YOUR ASSIGNMENT: Check each line of the listing, and copy it if it contains the word "reaction".

THE INPUT:

Simulation summary

Calculations on ordered Ge₀.₃₇₅Si₀.₆₂₅ [P3m1] (-1.5% biaxial strain parallel to (0001), zero out-of-plane strain) with DFT-HSE06 yield a computed band gap of 0.93 eV.

Calculations on gamma-trisilicon tetranitride [Fd3̄m] with PBE0@PBE yield a computed band gap of 5.44 eV. In experiments on it, the band gap is 4.8 eV (c (cubic)).

Calculations on SnSiGe [Cm] ((100) biaxial strain, ε = +1.6%) with DFT-r2SCAN yield a computed band gap of 0.29 eV.

With HSE06@PBE, we obtain for MoSeTe [P6₃mc] ((0001) biaxial strain, ε = +1%) a computed band gap of 1.01 eV.

With DFT-r2SCAN, we obtain for HfWGe2Si2 [C2] a computed band gap of 0.00 eV.

Calculations on KYS2 [R-3m] (+1% uniaxial strain along [11-20]) with LAK yield a computed band gap of 2.97 eV. When KYS2 (R-3m) is measured, the band gap is 4.01 eV (doped, band edge in photoluminescence excitation).

With DFT-r2SCAN, we obtain for ordered Ge₀.₁₂₅Si₀.₈₇₅ [P3m1] a computed band gap of 0.58 eV.

Calculations on disodium sulfide (Na₂S) [P6₃/mmc] with HSE03 yield a computed band gap of 2.56 eV.

With PBEsol+U, we obtain for NbFePb₂O₆ [Pmm2] (ferromagnetic (010) planes stacked antiferromagnetically) (remark: doubtful: so small a gap may close between the k-points) a computed band gap of 0.03 eV. Experiment gives PbFe0.5Nb0.5O3 (perovskite, Cm) a band gap of 2.55 eV (powder, UV-Vis spectroscopy).

With HSE06@PBE, we obtain for Mo₂W₂S₃Se₅ [P3m1] ((0001) biaxial strain, ε = -2%) a computed band gap of 1.09 eV.

Calculations on Fe₂BiLaO₆ [R3] ((0001) biaxial strain, ε = +1.6%) with DFT-HSE06 yield a computed band gap of 2.49 eV. Experiment gives unstrained Fe2BiLaO6 (orthorhombic perovskite, Pnma) a band gap of 2.17 eV (ceramic, UV-Vis-NIR diffuse reflectance).

With B3LYP, we obtain for Al₂InY₂N₅ [R3m] (in the Sc₂InAl₂N₅ lattice) a computed band gap of 1.85 eV.

Calculations on zinc-blende zirconium monocarbide [F4̄3m] with DFT-HSE06 yield a computed band gap of 0.90 eV.

With HSE06@PBE, we obtain for ordered Ga₁.₅Al₀.₅O₃ [R3] a computed band gap of 4.66 eV. Experiment gives Ga1.5Al0.5O3 (alloy, monoclinic beta, C2/m) a band gap of 5.15 eV (film, XPS energy loss onset).

Calculations on CsNaPb2Cl6 [P4/mmm] with DFT-PBEsol yield a computed band gap of 1.87 eV.

With DFT-PBEsol, we obtain for Na4BaN2 [I41/amd] (at 6 GPa) a computed band gap of 0.00 eV.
We ran DFT-r2SCAN on HfZrGe2 [Pmc21] (2 + 2 superlattice) and found that its density is 9.322 g/cm³, its mean distance to the nearest neighbour is 2.692 Å, its lattice constant a is 3.919 Å, its lattice constant b is 5.366 Å, its lattice constant c is 7.031 Å and its mean distance from Hf to its 7 nearest neighbours is 2.818 Å.
We ran DFT-PBEsol on K$_{2}$AlRhSeS$_{3}$ [Cm, No. 8] ((1+1) SL) and found that its mean electronic relative permittivity is 7.409 and its long-wavelength refractive index (mean over directions) is 2.722.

Mg₃Cu₈Zn (space group No. 8), Pt replacing Cu (site 3 of 4), 1 in every 24 substituted | HSE06 hybrid DFT (remark: doubtful: it includes the strain energy of another functional's geometry) | substitutional energy -1.4 eV
CuSnSb₂ (space group No. 122), (110) facet, 6.5 Å thick | DFT-LDA (remark: doubtful: it includes the strain energy of another functional's geometry) | E_surf 0.7 J/m^2
YSc₃BiTe₃ (space group No. 38) | PET-MAD-S 1.6 (machine-learned potential) | highest Γ-point phonon frequency of the simulation cell 197.8 1/cm | excess enthalpy over a mechanical mixture of Cmmm Sc₄BiTe₃ and Cmmm Y₄BiTe₃ 7.401 meV atom⁻¹
Mg₄LaCu (space group No. 189), neutral Mg vacancy (next to 2 Cu, 2 La and 8 Mg), simulation box of 54 atoms | HSEsol | near-Fermi-level density of states (DOS, window half-width ≈ 0.4 eV) 0.531 states/eV per atom
Ta₅W (space group No. 65), (100) facet, 13.8 Å thick | HISS | workfunction 5.0 eV
Ruddlesden-Popper Ba₂ZrO₄ (space group No. 139) | DD-RSH-CAM | calculated width of the largest electronic gap close to EF 5.949 eV | calculated highest occupied to lowest unoccupied eigenvalue gap 5.949 eV
V₄WIr₅ (space group No. 123) | PET-OMat-S (machine-learned potential) | enthalpy of formation -0.5 eV/atom
SnGeSi (space group No. 74), (010) facet, film thickness: 6.3 Å, termination: H | r2SCAN meta-GGA | ionisation energy 4.2 eV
compound & space group & system & method & result \\
\hline
MgMnP & P4/nmm & - & optB86b-vdW & DOS near EF (about ±0.2 eV) 0.398 states/eV per atom; DOS spin polarization near EF 23.10 %; maximum site-projected spin moment 2.022 Bohr magnetons \\
AlIrTa (10-10) surface & P-62m & 6.4 Å film & HSE06 hybrid DFT & DOS near EF (about ±0.2 eV) 0.532 states/eV per atom \\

Computed values

## monoclinic yttrium niobate (YNbO₄) (P2₁/c, No. 14)
SevenNet-l3i5 (machine-learned potential) results
formation energy from the elements: -3.00 eV atom⁻¹

## L12 Au₃Pd (Pm-3m, No. 221)
PBEsol results
average volume per atom: 16.3 Å³ per atom

## cubic GaMn₃ (Fm-3m, No. 225), -0.5% biaxial strain in the (001) plane
PBE results
remark: not the ground state; doubtful
DOS near E_F (about ±0.2 eV): 1.069 states/eV per atom
near-E_F spin polarization: -26.80 %

## monoclinic TiSi₂O₆ (C2, No. 5), +0.75% biaxial strain in the (001) plane
r2SCAN+D3(BJ) results
ΔE vs. the undeformed cell: 0.318 meV per atom
mean in-plane stress (negative in compression): 0.489 GPa

## monoclinic Pb₇S₅Te₂ (C2/m, No. 12)
HSE06@PBE results
calculated direct gap E_g,dir: 0.580 eV

## Li3Co2CuO6 (C2/m)
PBEsol results
largest atomic spin magnetic moment: 0.709 μB

## trigonal Zn₂SeTe (P3m1, No. 156), +4.5% shear strain between [1-100] and [0001]
Stillinger-Weber (force field) results
lowest optical-branch frequency at the BZ center (negative for an imaginary mode): 75.58 cm^-1

## MnFePtCo (Pmmm)
PBEsol results
largest atomic spin magnetic moment: 2.710 μB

Calculated properties

Crystal  Space group  System  observed  Theory  Remark  Result
C2Hf3N2Zr  P4mm  neutral vacancy on the Hf sublattice (site 1 of 3), vs. pure elements, 32 atoms/cell  -  SevenNet-0 (machine-learned potential)  -  defect formation energy 5.90 eV
Cu3LaPtY3  Pmm2  -  -  MACE-MPA-0 (machine-learned potential)  -  cell volume per atom 22.9 Å^3/atom
TiSi2-type Al2Ru(100) slab  -  t_film = 8.2 Å  -  r²SCAN  -  E_surf 2.60 J m-2
AsIr2La2P3Ru2  C2  -  -  rVV10+SOC  -  cell volume per atom 19.0 Å^3/atom
GeSi3W2  P21/m  Al-on-Ge substitution, 1 in every 4 substituted  -  r²SCAN  -  ΔE_sub -0.75 eV
platinum monoboride  R-3m  -  -  r²SCAN+SOC  doubtful  mean density of states in a window of roughly ±0.4 eV centred on EF 0.208 states/eV per atom
As4Cu3NiSr2  P-4m2  neutral Ni on the Cu site (4-fold site), vs. pure elements, 30 atoms/cell  -  r²SCAN+rVV10  -  defect formation energy -0.14 eV
GeIrTi  Pnma  neutral Ti on the Ge site, vs. pure elements, 24 atoms/cell  -  PBEsol  -  defect formation energy 1.09 eV
GaAs  P42/mnm  (100) surface, 17.3 Å film  bulk GaAs (F-43m): band gap 1.4 eV (300 K)  HSE06  -  calculated energy gap 1.64 eV
Mn4NbZr  P-3m1  -  -  MACE-MPA-0 (machine-learned potential)  -  cell volume per atom 13.9 Å^3/atom
FeHf3  Cmcm  -  -  SevenNet-0 (machine-learned potential)  -  cell volume per atom 19.5 Å^3/atom
CsCrTe2  R3m  neutral Te vacancy (site 1 of 2), 28-atom cell, from the pure elements  -  LDA  doubtful: it includes the strain energy of another functional's geometry  defect formation energy 2.53 eV
ZrNiCuAl  F-43m  (110) surface, 8.6 Å film  -  HSE12s  doubtful: it includes the strain energy of another functional's geometry  E_surf 1.93 J m-2
LaPt(110) slab  Fm-3m  t_film = 4.2 Å  -  CHGNet 0.3.0 (machine-learned potential)  -  E_surf 0.69 J m-2
C11b PdTi2(101) slab  -  t_film = 5.9 Å  -  AM05  -  mean density of states in a window of roughly ±0.2 eV centred on EF 1.351 states/eV per atom
GaO4Ru  -  slab model of the (001) surface, film thickness ca. 8 Å, Miller indices {101} referred to the underlying tetragonal lattice  -  v2-sregTM  -  net spin moment 0.06 μ_B/atom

Computed values

m-hafnium oxide, P at the O position, on the O site with 3 Hf neighbours at a mean 2.08 Å, net spin 1 μB at charge 0 and 0 μB at charge -1 / HSE06 (remark: one charge is never the lowest (negative U); such values missed their lab check) / emission bandwidth at 0 K for electron capture by a center of charge 0: 0.51 eV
First-principles data

Q: What does PBEsol give for ordered PbS<sub>0.25</sub>Se<sub>0.25</sub>Te<sub>0.5</sub> (R-3m, rhombohedral)?
A: The average volume per atom is 30.0 Å³ per atom.

Task: estimate the HSE06 result for Cu<sub>2</sub>AgPd<sub>3</sub> (P-3m1, trigonal).
Answer: average volume per atom 14.5 Å³ per atom

Q: What does r2SCAN give for Sc2InAlN4 (P3m1)?
A: The average volume per atom is 13.6 Å³ per atom.

Q: What does r2SCAN give for HgSe (P4<sub>2</sub>/mnm, tetragonal)?
A: The average volume per atom is 31.3 Å³ per atom.
In the lab, HgSe (F-43m) shows a volume of 27.98 Å³/atom (diffraction).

Computed values

crystal  space group  system  method  difference in optical absorption threshold between polarizations [eV]  abs. coeff. (589 nm) [per μm]  photovoltaic efficiency limit for an absorber thickness of 500 nm [%]  independent-particle electronic dielectric constant
Mg$_{5}$Cd$_{24}$SnSe$_{30}$  C2, #5  gap: own, wavelength: 589, thickness: 500  r²SCAN with independent particles and HSEsol's gap  0.00  3.24  19.6  6.15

Formula, Space group, Case, Method, Volume [Å³/atom], experimental value
Cu2AuAg, Pmm2, +1% biaxial strain in the (001) plane, DFT (PBEsol), 14.5, -
Si₂GeO₆, C222, +1.6% uniaxial strain along [100], rigid-ion Morse (force field), 15.0, -
MnP-type iron monoarsenide, -, -, MACE-MPA-0 (machine-learned potential), 13.2, volume = 13.81 Å³/atom (diffraction)
Pt2Pd3Ge2Si3, P3m1, -, DFT (PBEsol), 16.7, -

Simulation summary

## the reaction CH3CH(CH3)NC(CH3)NC(CH3)CH3* → CH3CH(CH3)NC(CH3)NC(CH2)CH3* + H* on Co/Si-terminated CoSi(100)
harmonic transition-state theory on rev-vdW-DF2 results
remark: this method missed its lab check on barriers
log10 kf(200 °C) in s⁻¹: 11.0
log10 kf(300 °C) in s⁻¹: 11.4
log10 kf(400 °C) in s⁻¹: 11.7
base-10 logarithm of the per-site reverse rate constant in s⁻¹ at 300 °C and unit coverages: 7.7
log10 of the probability of reaction per surface impingement from the gas at 300 °C: 0.0

## decomposition of adsorbed RuO(acac) to adsorbed Ru(acac) and an adsorbed O atom on Ru(10-15), acac: acetylacetonate
harmonic transition-state theory on rev-vdW-DF2 results
remark: this method missed its lab check on barriers
log10 kf(200 °C) in s⁻¹: 6.2
log10 kf(300 °C) in s⁻¹: 7.4
log10 kf(400 °C) in s⁻¹: 8.2
base-10 logarithm of the per-site reverse rate constant in s⁻¹ at 300 °C and unit coverages: 4.6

NaCeCuTe$_3$ (space group No. 63) by r2SCAN+rVV10 -> nearest neighbours (Cu–Te) 2.60 Å, nearest neighbours (Ce–Te) 3.06 Å, nearest neighbours (Na–Te) 3.28 Å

Formula, Symmetry, Case, Method, Remark, Surface energy σ [J m-2]
Sr₂IrZn(112̄0) surface, R3m, 15.1 Å film, vdW-DF, doubtful: it includes the strain energy of another functional's geometry, 0.84
PbClBr, Pnma, "(110) surface, 3.9 Å film", BLYP, doubtful: it includes the strain energy of another functional's geometry, -0.01
SrAu₃Sn₃(010) surface, Pmmn, 11.2 Å film, SevenNet-0 (machine-learned potential), -, 0.49
SrScSn(100) surface, P4/nmm, 11.9 Å film, hybrid DFT (HSE06), doubtful: it includes the strain energy of another functional's geometry, 0.88
UCuPO(100) surface, P4/nmm, 3.7 Å film, PBEsol+SOC, "doubtful: the cells may be in different spin or electronic states, so their differences needn't come from the stated change", 1.41
BaAgBiS₃(010) surface, P2₁/m, 8.2 Å film, hybrid DFT (HSE06), -, 0.39
ZnIn₂GeN₄(100) surface, I4̄2m, 11.9 Å film, DFT (r2SCAN), -, 2.54
La₆CN₂(110) surface, P1̄, 9.2 Å film, DFT-PBEsol, -, 0.81
barium sulfate (BaSO₄), Pnma, "(001) surface, 3.6 Å film", HSE12, doubtful: it includes the strain energy of another functional's geometry, 0.37
RbMgCrF₆(112̄0) surface, P312, 5.2 Å film, DFT-PBEsol, -, 0.62
CdHg₄Se₄Te(100) surface, I4̄m2, 6.6 Å film, PET-OMat-S (machine-learned potential), -, 0.16
rutile-type PdF2, P42/mnm, "(001) surface, 3.5 Å film", SevenNet-l3i5 (machine-learned potential), -, 0.39
Sr₂HgAsSb(110) surface, Cmc2₁, 8.8 Å film, DFT (r2SCAN), -, 0.73
Al2SiS, I-42d, "(110) surface, 3.9 Å film", PET-OMat-S (machine-learned potential), -, 0.56
Cd₃ZnS₃Se(010) surface, Cm, 8.1 Å film, r2SCAN+D3(BJ), doubtful: it includes the strain energy of another functional's geometry, 0.48
Nb5VW4, P4/mmm, "(101) surface, 9.4 Å film", DFT (r2SCAN), -, 3.28
Ti2TaNbN4, I4/mmm, "(100) surface, 4.3 Å film", DFT (r2SCAN), -, 1.34
NiCu₅Al₄(010) surface, Cm, 8.1 Å film, hybrid DFT (HSE06), doubtful: it includes the strain energy of another functional's geometry, 1.43
HfZr5Ru4, P4/mmm, "(110) surface, 9.1 Å film", r2SCAN+SOC, doubtful: it includes the strain energy of another functional's geometry, 2.02
TmAu₂(001) surface, I4/mmm, 9.0 Å film, PBEsol+SOC, -, 1.26
α-VIr(100) surface, Cmmm, 5.8 Å film, hybrid DFT (HSE06), doubtful: it includes the strain energy of another functional's geometry, 3.47
LaScAgGa(110) surface, F4̄3m, 10.1 Å film, DFT (r2SCAN), -, 0.97
HfNbCS(112̄0) surface, P6̄m2, 8.3 Å film, HISS, doubtful: it includes the strain energy of another functional's geometry, 2.39
Ag₃Zn₄Al₄(100) surface, P1̄, 4.7 Å film, r2SCAN+SOC, doubtful: it includes the strain energy of another functional's geometry, 0.96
Calculated properties

Task: estimate the r2SCAN+rVV10 result for SrPbCu4O4 [I-4m2] (remark: doubtful: the cell and its end members may not have kept one structure).
Answer: energy of mixing from SrCu2O2 and PbCu2O2 in the I41/amd structure -9.986 meV/atom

Computed values

formula & space group & system & functional & result \\
\hline
hexagonal TaNbC₂ & P-6m2 & Mn-for-Nb substitution (MnNb), 1 in 8 & r2SCAN+rVV10 & density of states within about 0.4 eV of the Fermi energy 0.349 states/eV per atom; spin polarization P close to the Fermi level 1.67 %; total magnetization of the cell 4.428 μ_B; largest local magnetic moment (spin contribution) 3.499 μ_B \\
tetragonal Fe₂Pt₂PdNi₃ & P4mm & neutral Ni on the Pt site (NiPt), 32-atom cell & GGA-PBEsol & density of states within about 0.4 eV of the Fermi energy 0.969 states/eV per atom; spin polarization P close to the Fermi level -56.78 %; total magnetization of the cell 36.99 μ_B; largest local magnetic moment (spin contribution) 3.137 μ_B \\
Ca3Ga4Al2 & C2/m & - & HISS & density of states within about 0.4 eV of the Fermi energy 0.291 states/eV per atom \\
hexagonal Mg₂NiAl₃ & P6₃/mmc & neutral missing Al atom (VAl), 36-atom cell & HSE12 & density of states within about 0.4 eV of the Fermi energy 0.248 states/eV per atom \\
Ti5Ge2Sb & I4/mcm & - & HISS & density of states within about 0.4 eV of the Fermi energy 0.646 states/eV per atom \\
monoclinic Y₅Ir₃ & Cc & Ca-for-Y substitution (CaY) (5-fold site), 1 in 20 & r²SCAN & density of states within about 0.4 eV of the Fermi energy 0.627 states/eV per atom \\
orthorhombic TaNbFe₂B₂ & Amm2 & - & r²SCAN & density of states within about 0.4 eV of the Fermi energy 0.340 states/eV per atom; spin polarization P close to the Fermi level -14.86 %; largest local magnetic moment (spin contribution) 2.622 μ_B \\
cubic MgYCu₄ & F-43m & neutral Y on the Mg site (YMg), 24-atom cell & DFT-LDA & density of states within about 0.4 eV of the Fermi energy 0.542 states/eV per atom \\
monoclinic PdNb₂S₆ & C2/m & P-for-S substitution (PS) (site 1 of 3), 1 in 18 & HSEsol & density of states within about 0.4 eV of the Fermi energy 0.094 states/eV per atom \\
ZrTiMoCu & F-43m & neutral Ti-on-Mo antisite, 32-atom cell & r²SCAN & density of states within about 0.4 eV of the Fermi energy 0.786 states/eV per atom \\
tetragonal TaCo₄ & I4/m & - & MS0 & density of states within about 0.4 eV of the Fermi energy 0.730 states/eV per atom; spin polarization P close to the Fermi level -44.18 %; largest local magnetic moment (spin contribution) 1.523 μ_B \\
trigonal HfTiP & P31m & Mn-for-Hf substitution (MnHf), 1 in 9 & HSE12s & density of states within about 0.4 eV of the Fermi energy 0.461 states/eV per atom; spin polarization P close to the Fermi level -4.75 %; total magnetization of the cell 3.467 μ_B; largest local magnetic moment (spin contribution) 4.363 μ_B \\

Simulation summary

When Ca4As2ClI [R-3m, No. 166] is calculated with DFT-LDA, the volume per atom is 27 A^3/atom. We ran HSE on Cu2MnZrTe4 [Fmm2, No. 42] and found that its volume per atom is 30 A^3/atom. When Ba2LaTaS6 [R-3, No. 148] is calculated with GGA-PBEsol, the volume per atom is 26 A^3/atom. We ran vdW-DF3-opt2 on beta-PbO2 [P4_2/mnm, No. 136] and found that its volume per atom is 14 A^3/atom. In the lab, it shows a volume of 13.88 Å³/atom (diffraction).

EXERCISE ANSWER:
## the reaction CH3CH(CH3)NC(CH3)NC(CH3)CH3* → CH3CH(CH3)NC(CH3)NC(CH2)CH3* + H* on Co/Si-terminated CoSi(100)
log10 of the probability of reaction per surface impingement from the gas at 300 °C: 0.0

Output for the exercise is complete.